Communities of Practice(CoPS) Etienne Wenger describes Communities of Practice as “groups of people who share a concern or a passion for something they do and learn how to do it better as they interact regularly” and his original concept based on studies on such informal communities within groups of professionals (and proposed back in 1991 before the advent of online learning communities) have been widely adopted in professional training and life-long learning contexts and come to be seen as particularly important for online learning.
Following from the application of CoP notions of Domain, Community and Practice to online learning and the widespread adoption of Learning Management Systems across the higher education spectrum, Wenger and his co-workers have seen an increasing need for learning professionals possessing a new portfolio of skills who they refer to as Technology Stewards: “people with enough experience of the workings of a community to understand its technology needs, and enough experience with technology to take leadership in addressing those needs. Stewardship typically includes selecting and configuring technology, as well as supporting its use in the practice of the community”. Their long-awaited book on this subject is expected early in 2009.
Both Wenger and the UK Open University have a strong interest in the related field of Practice-based Learning,defined as “learning which arises out of, or is focussed on, working practice in a chosen job, voluntary work, career, or profession” and one waits with interest to see what might emerge from recent collaboration between the two.
Since the term was first mooted by Tim O Reilly in 2004 it has come to loosely apply to what may be considered a qualitatively different model for designing and interacting on the Web. The underlying concepts can be somewhat elusive (Web 2.0 has been described as a “living term”) but in practical terms its advent has opened up significant new and more agile ways of working and collaborating online. What long-term effect it may have on engineering education and interaction between engineering professionals remains to be seen.
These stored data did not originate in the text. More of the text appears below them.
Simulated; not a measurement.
{"formula": "MoIr3Al2", "space_group": "P4/mmm", "property": "electric field gradients and quadrupole couplings", "method": {"name": "r²SCAN", "program": "our DFT code", "known_error": "In our tests on 74 crystals, 83 quadrupole couplings of various elements lay typically 10% from the measured ones, and within 25% four times in five, though small ones can be far off."}, "notes": ["The gradients are for atoms at rest. Vzz is the tensor's principal value of largest size. A coupling is the size of eQVzz/h, for the isotope's tabulated quadrupole moment Q (Stone, IAEA, INDC(NDS)-0833, 2021). A site's number counts its element's sites in the structure's order. The gradients are calculated with harder PAW data than usual, which can change the gradients at elements other than Ir by about a tenth.", "Spin–orbit coupling is left out, which can move the gradients at and beside Ir. In our tests it moved some heavy elements' by next to nothing, and Bi's in Bi₂Se₃ by over half."], "caution": "Some of these results are doubtful; see the notes after them.", "values": {"sites": {"Mo": {"Vzz_1e21_V_per_m2": 2.77, "asymmetry": 0.0, "isotope": "95Mo", "quadrupole_coupling_size_MHz": 1.47, "highest_NQR_line_MHz": 0.442}, "Al": {"Vzz_1e21_V_per_m2": -0.17, "asymmetry": 0.0, "isotope": "27Al", "quadrupole_coupling_size_MHz": 0.59, "highest_NQR_line_MHz": 0.177}}}, "structure": {"cell": {"a": 2.882, "c": 10.006}, "sites": [["Mo", "1a", 0, 0, 0], ["Ir", "1d", 0.5, 0.5, 0.5], ["Ir", "2h", 0.5, 0.5, 0.1868], ["Al", "2g", 0, 0, 0.3437]], "relaxed_in": "r²SCAN", "starting_structure": "a calculated one from the Alexandria database"}, "ground_state": {"method": "r²SCAN", "program": "our DFT code", "energy_above_hull_meV_per_atom": 21, "magnetic_order": "none"}, "notes_on_the_results": {"notes": ["By Löwdin's projections, Ir1's d orbitals hold 8.21 electrons, and dxy + dx²−y² − (dxz + dyz)/2 − dz² is 0.00, with z along the axis of Vzz; Ir2's d orbitals hold 8.02 electrons, and dxy + dx²−y² − (dxz + dyz)/2 − dz² is −0.03, with z along the axis of Vzz. These counts move charge from anions to cations, so they compare only between sites with like neighbours, and to about 0.03 electron. A positive imbalance makes Vzz more positive, but uneven p orbitals, which aren't counted, often outweigh it.", "The gradient at Ir1 and Ir2 is less sure than the known error says. In our repeats of gradients over 0.3 × 10²¹ V/m² that passed our other checks, our DFT code's and VASP's sizes differed by over a quarter at 17 of 48 sites of Ni and 12 of 44 of Ir, against 4% of all others.", "At Mo and Al, a coarser mesh of k-points may change the gradient by up to a quarter, or by 0.04 × 10²¹ V/m² where it is small."]}, "run_times": {"this_property": ["Our DFT code, r²SCAN single point with electric field gradients (6 atoms, 4,704 k-points, 800 eV cutoff): 29 s on 16 vCPUs (AMD EPYC).", "Our DFT code, r²SCAN single point with electric field gradients (6 atoms, 2,312 k-points, 800 eV cutoff): 46 s on 4 vCPUs (AMD EPYC).", "Our DFT code, r²SCAN single point (6 atoms, 1,014 k-points): 10 s on 4 vCPUs (AMD EPYC).", "Together these used 11 vCPU-minutes."]}}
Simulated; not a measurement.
{"formula": "Ti4AuInN2", "space_group": "P-6m2", "property": "plasma frequency and Fermi velocity", "method": {"name": "r²SCAN", "program": "The DFT code and BoltzTraP2 26.3.1", "known_error": "In our tests on 28 metals, its plasma frequencies missed the measured ones by 13% in the median and were mostly too high, most of all in the magnets Fe and FeSn, at 1.7 and 2.6 times the measured."}, "notes": ["BoltzTraP2 interpolated the bands from 144 irreducible k-points. The sums over the Fermi surface are at 300 K, without spin–orbit coupling. The plasma frequency is Drude's, unscreened. All electrons are taken to have one mean free path λ, which isn't calculated. Correlations that make electrons heavier are left out."], "structure": {"cell": {"a": 3.057, "c": 13.673}, "sites": [["Ti", "2g", 0, 0, 0.3251], ["Ti", "2h", "1/3", "2/3", 0.1627], ["Au", "1a", 0, 0, 0], ["In", "1d", "1/3", "2/3", 0.5], ["N", "2i", "2/3", "1/3", 0.244]], "relaxed_in": "r²SCAN", "starting_structure": "a calculated one from the Open Quantum Materials Database"}, "values": {"plasma_frequency_eV": 3.25, "rms_fermi_velocity_1e5_m_per_s": 3.25, "resistivity_times_mean_free_path_1e-16_ohm_m2": 16.6, "lowest_plasma_frequency_eV": 2.56, "highest_plasma_frequency_eV": 3.55, "resistivity_times_mean_free_path_along_best_axis_1e-16_ohm_m2": 13.4, "resistivity_times_mean_free_path_along_worst_axis_1e-16_ohm_m2": 31.2}, "ground_state": {"method": "r²SCAN", "program": "dft", "energy_above_hull_meV_per_atom": 18, "magnetic_order": "none"}, "notes_on_the_results": {"notes": ["The plasma frequency is 3.55 eV in the ab plane and 2.56 along c, with a root mean square of 3.25. On their own k-mesh, these sums have 0.53 states per eV and atom at the Fermi level.", "The resistivity times λ is 13.4 × 10⁻¹⁶ Ω m² in the ab plane and 31.2 along c, with a harmonic mean of 16.6."]}, "run_times": {"this_property": ["r²SCAN single point with band energies, 2 runs (8 atoms, 507 k-points): 19 s (bands at 81 k-points) and 22 s (bands at 144 k-points) on 4 vCPUs (AMD EPYC).", "r²SCAN single point with band energies (8 atoms, 507 k-points, bands at 320 k-points): 15 s on 16 vCPUs (AMD EPYC).", "BoltzTraP2, band interpolation and Boltzmann transport, 2 runs (8 atoms, 6 bands): 5 s (81 irreducible k-points) and 5 s (144 irreducible k-points) on 4 vCPUs (AMD EPYC).", "Together these used 7.4 vCPU-minutes."]}}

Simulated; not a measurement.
{"formula": "K2TeOF4", "space_group": "Cmcm", "property": "electronic permittivity and Born charges", "method": {"name": "HSE06 perturbation theory, with the ions held, on the structure from r²SCAN", "program": "dft", "known_error": "In our tests of HSE06 on 19 crystals without moments, the electronic permittivity was typically 2% from the measured one, and at worst 35% too low."}, "notes": ["The indices and the reflectance, at normal incidence, hold well below the gap and above the vibrations, and the polarisability is by Clausius and Mossotti's relation. A single permittivity is a mean over directions, and the single index and the reflectance follow from the mean electronic permittivity. The principal indices are listed lowest first, and the birefringence is their spread.", "Tensors have x along a and y in the plane of a and b, and a Born tensor is that of the atom at its site's listed position, with a row for each direction of the field. An element's sites are numbered in the structure's order.", "The values leave out spin–orbit coupling.", "The remaining notes are on the crystal's structure and ground state.", "The gap of a halide in r²SCAN is typically 25 to 35% too narrow, by our tests."], "caution": "Some of these results are doubtful; see the notes after them.", "structure": {"cell": {"a": 6.257, "b": 13.48, "c": 6.638}, "sites": [["K", "4c", 0, 0.0616, 0.25], ["K", "4c", 0, 0.7463, 0.25], ["Te", "4c", 0, 0.3943, 0.25], ["O", "4c", 0, 0.2612, 0.25], ["F", "16h", 0.2401, 0.3892, 0.0346]], "relaxed_in": "r²SCAN", "starting_structure": "a calculated one from the Materials Project"}, "values": {"electronic_permittivity": 2.25, "refractive_index": 1.5, "principal_refractive_indices": [1.476, 1.512, 1.516], "birefringence": 0.039, "reflectance_below_the_gap": 0.04, "electronic_polarisability_Å3_per_formula_unit": 9.85, "electronic_permittivity_tensor": [[2.3, 0, 0], [0, 2.18, 0], [0, 0, 2.29]], "born_charges_e": [{"site": "K1", "mean": 1.32, "tensor": [[1.36, 0, 0], [0, 1.31, 0], [0, 0, 1.3]]}, {"site": "K2", "mean": 1.17, "tensor": [[1.24, 0, 0], [0, 1.08, 0], [0, 0, 1.2]]}, {"site": "Te", "mean": 3.52, "tensor": [[4.18, 0, 0], [0, 2.31, 0], [0, 0, 4.08]]}, {"site": "O", "mean": -1.24, "tensor": [[-1.02, 0, 0], [0, -1.71, 0], [0, 0, -0.98]]}, {"site": "F", "mean": -1.2, "tensor": [[-1.44, 0.1, 0.76], [-0.04, -0.75, 0.07], [0.8, -0.05, -1.4]]}]}, "ground_state": {"method": "r²SCAN", "program": "dft", "energy_above_hull_meV_per_atom": 9, "magnetic_order": "none"}, "notes_on_the_results": {"notes": ["The structure's stability wasn't tested in HSE06. In r²SCAN a vibration at Γ is imaginary, at 57i cm⁻¹."]}, "run_times": {"this_property": ["HSE06 single point (16 atoms, 3×3×3 k-mesh): 10 s on 16 vCPUs (AMD EPYC).", "HSE06 DFPT permittivity and Born charges with their ground state (16 atoms, 3×3×3 k-mesh, further k-points of its own for the field's response): 47 s on 32 vCPUs (Intel Xeon).", "Together these used 28 vCPU-minutes."]}}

Although this field is still very much in its infancy in academic and engineering terms, the number of academic institutions and major companieswho have begun working with Second Life do suggest there may be considerable potential here for future learning contexts, perhaps in alliance with existing work on virtual labs.
Work in progress
At ESTBarreiro and ISEL, two engineering colleges in the Greater Lisbon area, we have a team which is now completing the first of a three year Portuguese Foundation for Science and Technology-funded project studying the use of Active and Collaborative Learning (ACL) methods through peer-observation and self-observation of videoed classes in a range of subject areas.
The aim is to work initially with a core group of interested lecturers who progressively introduce and develop the techniques in their teaching practice with Web 2.0 tools being used to facilitate online communication within the group. This group will then be encouraged to disseminate the use of ACL techniques through mentoring and Community of Practice enabling approaches.
The central question I would be grateful for feedback on from workshop participants would be this: what approaches or practices have you found useful in promoting dialogue between the broad community of practitioners who do not see engineering studies or the scholarship of teaching and learning in engineering as particularly important, and the (somewhat smaller) group who do?
The author gratefully acknowledges support from the Portuguese Foundation for Science and Technology (FCT) within the project PTDC / CED / 69529 / 2006.